In the listing below, locate the line that contains "PtGa26As27 & F-43m & DFT (r2SCAN) & -0.42 \\" and the line that contains "exothermic negative [eV]". Restate word for word those two lines and every line between them, and nothing else.
== Record excerpts
Calculated properties

1. Ge in P4₃2₁2: DFT (r2SCAN) calculated bandgap energy 0.7 eV
2. SnSi₂ in I4/mmm, -2.25% biaxial strain in the (110) plane: DFT (r2SCAN) calculated bandgap energy 0.0 eV
3. Cs₂HgF₄ in I4/mmm: DFT (PBEsol) calculated bandgap energy 2.1 eV
4. Sr₂CuO₂Br₂ in I4/mmm, +2.4% biaxial strain in the (100) plane: PBE+D4 calculated bandgap energy 0.0 eV
5. ZnSnO2 in P4mm: B3LYP calculated bandgap energy 2.9 eV
6. TaW₅Mo₂ in Pm, +2% biaxial strain in the (010) plane: DFT (r2SCAN) calculated bandgap energy 0.0 eV
7. Be2Ir4GaAl in R-3m: DFT (LDA) calculated bandgap energy 0.0 eV
8. Hf2ZrTiO8 in Cm, at 8 GPa: hybrid DFT (HSE06) calculated bandgap energy 4.5 eV
9. Si3CGe2 in Cm, +2% biaxial strain in the (010) plane: DFT (LDA) calculated bandgap energy 0.0 eV
10. Al₆P₃As₂Sb in P3m1, on the lattice of Ga6P3As2Sb: PBE0 calculated bandgap energy 1.8 eV
11. Ga8P5As3 in Pm, +1% biaxial strain in the (100) plane: revPBE calculated bandgap energy 0.7 eV
12. Hf₃Ni₂Si₃ in Cmcm, +2.4% biaxial strain in the (100) plane: DFT (PBEsol) calculated bandgap energy 0.0 eV
13. In₂Ga₂N₃As in P3m1, at 1 GPa: optB88-vdW calculated bandgap energy 0.0 eV
14. Ga2O3 in R-3, +2.4% uniaxial strain along [0001]: PBE0@PBE calculated bandgap energy 5.0 eV [experimental value: unstrained Ga2O3 (C2/m): band gap = 4.9 eV (direct)]
15. Li3N in P6/mmm, -1% uniaxial strain along [0001]: DFT (LDA) calculated bandgap energy 1.1 eV [experimental value: unstrained Li3N (hexagonal alpha-Li3N, P6/mmm): band gap = 2.18 eV (single crystal, optical measurement)]
16. In₃GaSe₂S₂ in P3m1: PBEsol+D3(BJ) calculated bandgap energy 0.5 eV
17. CoAgAl2 in P4/mmm, spins alternating (001) planes: DFT (LDA) calculated bandgap energy 0.0 eV
18. CSi₉ in Cm, -3.6% uniaxial strain along [001], other dimensions held: PW91 calculated bandgap energy 0.0 eV
19. WCo₂Al in Fm3̄m, spins alternating (001) planes: DFT (LDA) calculated bandgap energy 0.0 eV
20. ScPb₂SbO₆ in P4/mmm, -3% uniaxial strain along [110], other dimensions held: optB88-vdW calculated bandgap energy 2.2 eV
21. wurtzite MgO in P63mc, +2% biaxial strain in the (10-10) plane, other dimensions held: HSE06@PBE calculated bandgap energy 4.8 eV [experimental value: unstrained MgO (magnesia, Fm-3m): band gap = 7.8 eV]
22. PbBe3O4 in P-62c, on the lattice of BaBe3O4: DFT (r2SCAN) calculated bandgap energy 3.7 eV
23. NaCl-type RbI, at 4.5 GPa: GW (G₀W₀@PBE) calculated bandgap energy 6.3 eV [experimental value: RbI (rocksalt, Fm-3m) at ambient pressure: band gap = 6.1 eV]
24. omega-phase Zr: PW91 calculated bandgap energy 0.0 eV [experimental value: band gap = 0 eV (ω, a metal, no gap)]
25. Ag₂AlGaS₄ in I4̄: DFT (r2SCAN) calculated bandgap energy 2.0 eV
26. NaPSeTe in P3m1, at 3 GPa: DFT (PBEsol) (remark: doubtful: the gap is so narrow that the bands may be crossed or inverted) calculated bandgap energy 0.0 eV
27. NbRe₂ in I4/mmm: DFT (LDA) calculated bandgap energy 0.0 eV
28. PbAl₂ZrO₆ in R32: hybrid DFT (HSE06) calculated bandgap energy 3.3 eV
29. ordered GaSe₀.₂₅S₀.₇₅ in Pm: DFT (PBEsol) calculated bandgap energy 1.7 eV
30. RhCuAl₂ in Fm3̄m, +2.25% shear strain between [001] and [110]: AM05 calculated bandgap energy 0.0 eV
31. SnZrS₂Se₂ in P3̄m1: DFT (LDA) calculated bandgap energy 0.0 eV
32. LiNbS₃ in R3̄: HSE06@PBE calculated bandgap energy 1.9 eV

First-principles data

Formula, Symmetry, System, Method, Remark, E_f [eV/atom]
trigonal Nb₂CSe₂, #164, -, r2SCAN+D3(BJ), -, -0.93
Hf6Fe2CoN6, Fmmm, -, r²SCAN, -, -1.57
orthorhombic Ag₅RhCo₆Al₄, #42, -, r²SCAN, doubtful: it relaxed to a cell whose proportions differ from the given one's by over 8%, -0.08
orthorhombic InGa₂AsSb₂, #44, -, PET-OMat-S+D3(BJ) (machine-learned potential), -, -0.12
orthorhombic CoCuInBi, #31, -, r²SCAN, -, 0.25
tetragonal V₃S₂, #139, -, rev-vdW-DF2, doubtful: it includes the strain energy of another functional's geometry, -0.83
1T-CrTe2, P-3m1, -, rev-vdW-DF2, -, -0.15
hexagonal SrHg₃, #194, -, r²SCAN, -, -0.47
Nb4Pt, Fmmm, -, SevenNet-l3i5 (machine-learned potential), -, -0.21
Rb2NbVO2I8, P-1, -, r2SCAN+D3(BJ), -, -1.45
cubic Ca₂MgMoO₆, #225, -, HSE, -, -2.63
orthorhombic Sr₂Au₂Sb, #71, -, GGA-PBEsol, -, -0.78
ZrSn2S2Se4, C2/m, "sheet, 1 layer", r2SCAN+D3(BJ), -, -0.75
trigonal TiNbMn₄, #164, -, r²SCAN, "doubtful: the cells may be in different spin or electronic states, so their differences needn't come from the stated change", 0.06
orthorhombic Ag₂HgSnS₂Se₂, #42, -, SevenNet-0 (machine-learned potential), -, -0.24
HfPo, P63/mmc, -, MS-PBEl, doubtful: it includes the strain energy of another functional's geometry, -0.17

Computed values

When hexagonal Au₂Nb (space group P6/mmm) is calculated with r2SCAN meta-GGA, the a is 4.663 angstrom and the lattice parameter c is 2.740 angstrom. Experimentally, it has a = 4.63, c = 2.73 Å (diffraction).
We ran revPBE+D3 on OZn and found that its a is 3.256 angstrom and its lattice parameter c is 5.262 angstrom. In experiments on OZn (P63mc), a = 3.249, c = 5.207 Å (wurtzite, 298 K, natural zincite).
We ran GGA-PBEsol on cubic Ga₅Gd₃O₁₂ (space group Ia3̄d) and found that its a is 12.358 angstrom. When Ga5Gd3O12 (Ia-3d) is measured, a = 12.383 Å (cubic, single crystal).
When rock-salt FNa is calculated with LAK, the a is 4.538 angstrom. When FNa (Fm-3m) is measured, a = 4.62 Å (298 K).
When ottemannite Sn2S3 (space group Pnma) is calculated with r2SCAN meta-GGA, the a is 9.175 angstrom, the b is 3.762 angstrom and the lattice parameter c is 14.406 angstrom. Experiment gives it a = 8.878, b = 3.751, c = 14.02 Å (diffraction, on the paper's own axes).
We ran rev-vdW-DF2 on tetragonal Mn₃O₄ (space group I4₁/amd) and found that its a is 5.735 angstrom and its lattice parameter c is 9.380 angstrom. Experiment gives it a = 5.75, c = 9.42 Å (tetragonal).
We ran GGA-PBEsol on cubic CeRh₃ (space group Pm3̄m) and found that its a is 3.999 angstrom. In experiments on it, a = 4.037 Å (Cu3Au type).
We ran PBE+D3 on delta-AuSn and found that its a is 4.343 angstrom and its lattice parameter c is 5.602 angstrom. In experiments on it, a = 4.32, c = 5.53 Å (NiAs type).
We ran r²SCAN+D4 on tetragonal AuHf₂ (space group I4/mmm) and found that its a is 3.223 angstrom and its lattice parameter c is 11.658 angstrom. Experimentally, it has a = 3.231, c = 11.606 Å (C11b).
We ran HSE06 hybrid DFT on monoclinic BiP₂S₇Tl₂ (space group C2/c) and found that its a is 23.487 angstrom, its b is 6.800 angstrom, its lattice parameter c is 19.248 angstrom and its lattice angle β is 119.80 deg.
We ran optB88-vdW on rhombohedral As₃Sn₄ (space group R3̄m) and found that its a is 4.152 angstrom and its lattice parameter c is 36.858 angstrom. In experiments on As3Sn4 (R-3m), a = 4.09, c = 36.06 Å (laitakarite type).
We ran r2SCAN meta-GGA on rhombohedral OTl₂ (space group R3̄m) and found that its a is 3.542 angstrom and its lattice parameter c is 39.429 angstrom. In experiments on it, a = 3.516, c = 37.67 Å (trigonal).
Calculated properties

NbNiB [P-62m], Ti substituting for Nb, 1 in 9 | DFT-PBEsol | substitution energy -0.3 eV
Mg2TaPt3 [P4/mmm, no. 123], Zn atom occupying a Mg lattice site, 1/8 substitution | DFT-PBEsol | substitution energy 0.4 eV
Zr2AgAl [P4/mmm, no. 123], Tl atom occupying an Al lattice site, 1/8 substitution | PET-MAD-S 1.6 (machine-learned potential) | substitution energy 1.2 eV
Cu2Al3 [P-3m1, no. 164], Co atom occupying a Cu lattice site, 1/12 substitution | DFT (LDA) (remark: doubtful: it includes the strain energy of another functional's geometry) | substitution energy -1.7 eV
Computed values

YSc3AlInN6 in No. 25 by RPBE (remark: doubtful: it includes the strain energy of another functional's geometry) -> E_mix (ref. YSc3In2N6 and YSc3Al2N6, both Pmm2) 40.97 meV/atom
(11-20)-oriented ordered PbS0.8Se0.2 surface in No. 166, 8.6 Å film by GGA-PBE -> CBM depth below vacuum 3.3 eV
ScGa2AlN4 in No. 111, C substituting for N, 6.25% C by GGA-PBEsol -> cell parameter a 4.590 angstrom, c lattice constant 4.528 angstrom, mean dopant-site bond length (CN = 4) 2.030 angstrom, ΔV/V (per-atom volumes) 0.761 %
BaCaHfTiO6 in No. 82 by r²SCAN (remark: doubtful: it includes the strain energy of another functional's geometry) -> E_mix (ref. BaCaTi2O6 and BaCaHf2O6, both I-42m) 5.916 meV/atom
YInScAlO6 in No. 146 by r²SCAN -> ΔEf -3.2 eV/atom
GaAlP2 in P3m1 by PET-OMat-S (machine-learned potential) -> ΔEf -0.5 eV/atom
SnSSe in No. 12 by HSE06@PBE -> calculated smallest direct gap 1.717 eV
(110)-oriented CoFe surface in No. 221, 3.9 Å film by GGA-PBEsol (remark: doubtful: the cells may differ in a second way, such as a distortion that only some of them made, so their differences needn't come from the stated change) -> WF 5.0 eV
GeC in No. 194, sheet, 4 layers by HSE06@PBE -> CBM depth below vacuum 4.1 eV
HfTaPtSe6 in No. 8, sheet, 2 layers by PBE+D3(BJ) -> calculated band gap 0.0 eV
Cd6S5Se in P3m1, neutral Cd vacancy (site 6 of 6), 36-atom cell, from the pure elements by GGA-PBE (remark: doubtful: it includes the strain energy of another functional's geometry) -> E_form 2.8 eV
(10-10)-oriented wurtzite CdSe surface in No. 186, 11.2 Å film by GGA-PBEsol -> CBM depth below vacuum 4.6 eV; vs experiment: CdSe (P63mc): electron affinity = 4.95 eV (approximate value)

Computed values

Formula & Space group & System & Method & Result \\
\hline
Y$_2$Ge & Ima2 & - & DFT (r2SCAN) & V/N 26.1 Å³ per atom \\
Mn$_3$MoSm$_2$Ge$_4$ & Pm & (10-1) surface & DFT (r2SCAN) & specific surface energy 1.12 J/m^2 \\
Sn$_2$Sc$_2$O$_5$ & P2$_1$/c & - & r2SCAN+rVV10 & V/N 15.4 Å³ per atom \\
MnFeRu4Sn2 & P4/mmm & - & DFT (r2SCAN) & shear modulus of elasticity 106 GPa; E 273 GPa \\
vanadium monoxide & Pmmn & start: r²SCAN & DFT (r2SCAN) & r²SCAN bandgap before the G₀W₀ correction 1.55 eV \\
Ba2SrSc2O6 & I4/mmm & - & DFT (r2SCAN) & net spin moment 0.00 Bohr magnetons per atom \\
MnZrNbN2 & P4/nmm & - & DFT (r2SCAN) & shear modulus of elasticity 116 GPa; E 295 GPa \\
Ag$_2$SiO$_5$ & I4$_1$/a & - & DFT (r2SCAN) & computed electronic band gap 0.00 eV \\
compound & symmetry & functional & formation energy [eV/atom] \\
\hline
Ta63VN64 & Fm-3m & DFT (PBEsol) & -1.05 \\
Mg3Hf2Ni2 & Cmmm & DFT (r2SCAN) & -0.26 \\
PtGa26As27 & F-43m & DFT (r2SCAN) & -0.42 \\
LiHg2AlSe4 & I-4 & r²SCAN+rVV10 & -0.73 \\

Simulation summary

Calculations on FePd2Al4 (R-3m) with TM yield a calculated E_gap of 0.00 eV.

Formula	System	Theory	Remark	Electronic adsorption energy ΔE_ads, exothermic negative [eV]
AlMe3 adsorbed on bare Cu(100)	coverage 0.99 per nm², intact	vdW-DF2	the same calculation in r2SCAN+rVV10 missed its lab check; counts from the monomer, though the vapour can be largely dimers	-0.46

When Be3Zn3S4Te2 [P3m1] is calculated with TASK, the hole mass (harmonic mean over directions) is 0.374 m_e. We ran DFT (PBEsol) on KLaO$_{2}$ [R-3m] (remark: doubtful) and found that its hole mass (harmonic mean over directions) is 1.469 m_e. When ordered Cs$_{0.5}$Rb$_{2.5}$AuC$_{4}$N$_{4}$ [P1] is calculated with DFT (PBEsol) (remark: doubtful), the hole mass (harmonic mean over directions) is 7.989 m_e. When YAlV2O8 [I-4] is calculated with r2SCAN+D3(BJ)-ATM, the hole mass (harmonic mean over directions) is 1.719 m_e.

DFT results

[GGA-PBEsol] Rb₂Na₂Ag₂SbP (Pm, monoclinic): median optical transition energy E_med = 2.835 eV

Calculated properties

[DFT (PBE)] Au (space group Im-3m), (110) surface, 9.3 Å film: E_vac − EF = 5.21 eV [expt.: Au (fcc, Fm-3m): work function = 5.2 eV (single crystal, (110) face)]
[DFT (PBEsol)] hexagonal TiMoN₂ (titanium molybdenum nitride) (space group P-6m2, hexagonal), (11-20) surface, 4.3 Å thin film: surface energy σ = 2.99 J m⁻²
[DFT (PBEsol)] InGaSb2 (space group P3m1), (11-20) surface, 6.7 Å film: surface energy σ = 0.43 J m⁻²
[SevenNet-l3i5+D3(BJ) (machine-learned potential)] orthorhombic BGaAlP₃ (space group Imm2, orthorhombic): volume = 16.1 Å3/atom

Computed values

r²SCAN gives NaAgCd2In2S6 in Pc (2 + 2 superlattice) an electron band mass of 0.19 m_e.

Task: estimate the hybrid DFT (HSE06) result for TlSr2MnCl8 (space group P2/m, #10).
Answer: theoretical minimum direct band gap 1.02 eV and theoretical fundamental gap including spin–orbit effects 1.00 eV

Q: What does r²SCAN+rVV10 give for WMo2Te4Se2 (space group P3m1, #156)?
A: The theoretical minimum direct band gap is 0.25 eV and the theoretical fundamental gap including spin–orbit effects is 0.00 eV.

Measurements on N2 (Pa-3) find an optical gap of 8.5 eV (film, 6 K, VUV absorption).
Q: What does hybrid DFT (HSE06) give for γ-N?
A: The theoretical minimum direct band gap is 9.38 eV and the theoretical fundamental gap including spin–orbit effects is 9.12 eV.

Q: What does hybrid DFT (HSE06) give for YInTe2 (space group P2/m, #10)?
A: The theoretical minimum direct band gap is 1.42 eV, the theoretical fundamental gap including spin–orbit effects is 0.95 eV and the theoretical minimum vertical band gap in the presence of SOC is 1.30 eV.

Q: What does hybrid DFT (HSE06) give for CrUI6 (space group C2/m, #12)?
A: The theoretical minimum direct band gap is 1.60 eV.

Task: estimate the hybrid DFT (HSE06) result for MgMn2O4 (space group P21).
Answer: theoretical minimum direct band gap 2.82 eV

Task: estimate the hybrid DFT (HSE06) result for Ba2Si2O5(OH)2·H2O (space group Fdd2, #43).
Answer: theoretical minimum direct band gap 6.59 eV and theoretical fundamental gap including spin–orbit effects 6.59 eV

Task: estimate the hybrid DFT (HSE06) result for LiMo6Cl13 (space group P-1, #2).
Answer: theoretical minimum direct band gap 3.65 eV and theoretical fundamental gap including spin–orbit effects 3.62 eV

Q: What does hybrid DFT (HSE06) give for KGaTi2O6 (space group C2/c)?
A: The theoretical minimum direct band gap is 5.18 eV and the theoretical fundamental gap including spin–orbit effects is 5.16 eV.

Task: estimate the r²SCAN+U+rVV10 result for C12H20CoN2O12 (space group P-1, #2).
Answer: theoretical minimum direct band gap 2.49 eV

Q: What does hybrid DFT (HSE06) give for LiSbS2 (space group C2/c, #15)?
A: The theoretical minimum direct band gap is 1.00 eV, the theoretical fundamental gap including spin–orbit effects is 0.89 eV and the theoretical minimum vertical band gap in the presence of SOC is 0.91 eV.

Task: estimate the hybrid DFT (HSE06) result for K2TlVSe4 (space group I-42m).
Answer: theoretical minimum direct band gap 2.15 eV, theoretical fundamental gap including spin–orbit effects 2.08 eV and theoretical minimum vertical band gap in the presence of SOC 2.08 eV

Task: estimate the DFT (r2SCAN) result for Sr2H3Br (space group P-3m1, #164).
Answer: theoretical minimum direct band gap 2.73 eV

Task: estimate the r²SCAN+U result for MgCo3(P2O7)2 (space group P21/c, #14).
Answer: theoretical minimum direct band gap 3.22 eV

Q: What does hybrid DFT (HSE06) give for BaPrTcN4 (space group P21/m) (remark: 4f levels left out)?
A: The theoretical minimum direct band gap is 2.73 eV.

Q: What does hybrid DFT (HSE06) give for SrCa2MgF8 (space group P2/m, #10)?
A: The theoretical minimum direct band gap is 8.86 eV and the theoretical fundamental gap including spin–orbit effects is 8.86 eV.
Computed values

- P6_3mc ZnO, (0001) growth plane, -3% biaxial strain: r2SCAN (remark: not checked against measurements) longitudinal sound velocity v33^D 7.09 km/s
- wurtzite AlN with Sc on 27.1% of the cation sites, (0001) film at -1% biaxial strain, one quasi-random Al35Sc13N48 cell: r²SCAN+rVV10 (remark: not checked against measurements) longitudinal sound velocity v33^D 9.48 km/s
- B and Gd co-doped wurtzite AlN (8.33% and 8.33% of cation sites, respectively), fully relaxed, single Al40B4Gd4N48 SQS: PBEsol longitudinal sound velocity v33^D 9.23 km/s
- wurtzite GaN with 8.33% La on the cation sublattice, (0001) growth plane, -1% biaxial strain, disorder represented by a single quasi-random Ga44La4N48 supercell: r2SCAN (remark: not checked against measurements) longitudinal sound velocity v33^D 7.50 km/s
- wurtzite-type Al0.67Sc0.33N substituted with beryllium on 18.8% of the cation sites and compensating nitrogen vacancies on 6.25% of the nitrogen sites, fully relaxed, single Al23Sc16Be9N45 SQS: PBEsol longitudinal sound velocity v33^D 8.06 km/s
- Zn and W co-doped wurtzite GaN (6.25% and 2.08% of cation sites, respectively), fully relaxed, single Ga44Zn3WN48 SQS: PBEsol (remark: not checked against measurements) longitudinal sound velocity v33^D 7.60 km/s
- wurtzite ZnO with 25% Ca on the cation sublattice, fully relaxed, single Zn36Ca12O48 SQS: PBEsol (remark: not checked against measurements) longitudinal sound velocity v33^D 5.81 km/s
- Be and Ge co-doped wurtzite AlN (8.33% and 8.33% of cation sites, respectively), fully relaxed, single Al40Be4Ge4N48 SQS: r²SCAN+rVV10 longitudinal sound velocity v33^D 10.65 km/s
====
Solution to this exercise:
PtGa26As27 & F-43m & DFT (r2SCAN) & -0.42 \\
LiHg2AlSe4 & I-4 & r²SCAN+rVV10 & -0.73 \\

Simulation summary

Calculations on FePd2Al4 (R-3m) with TM yield a calculated E_gap of 0.00 eV.

Formula	System	Theory	Remark	Electronic adsorption energy ΔE_ads, exothermic negative [eV]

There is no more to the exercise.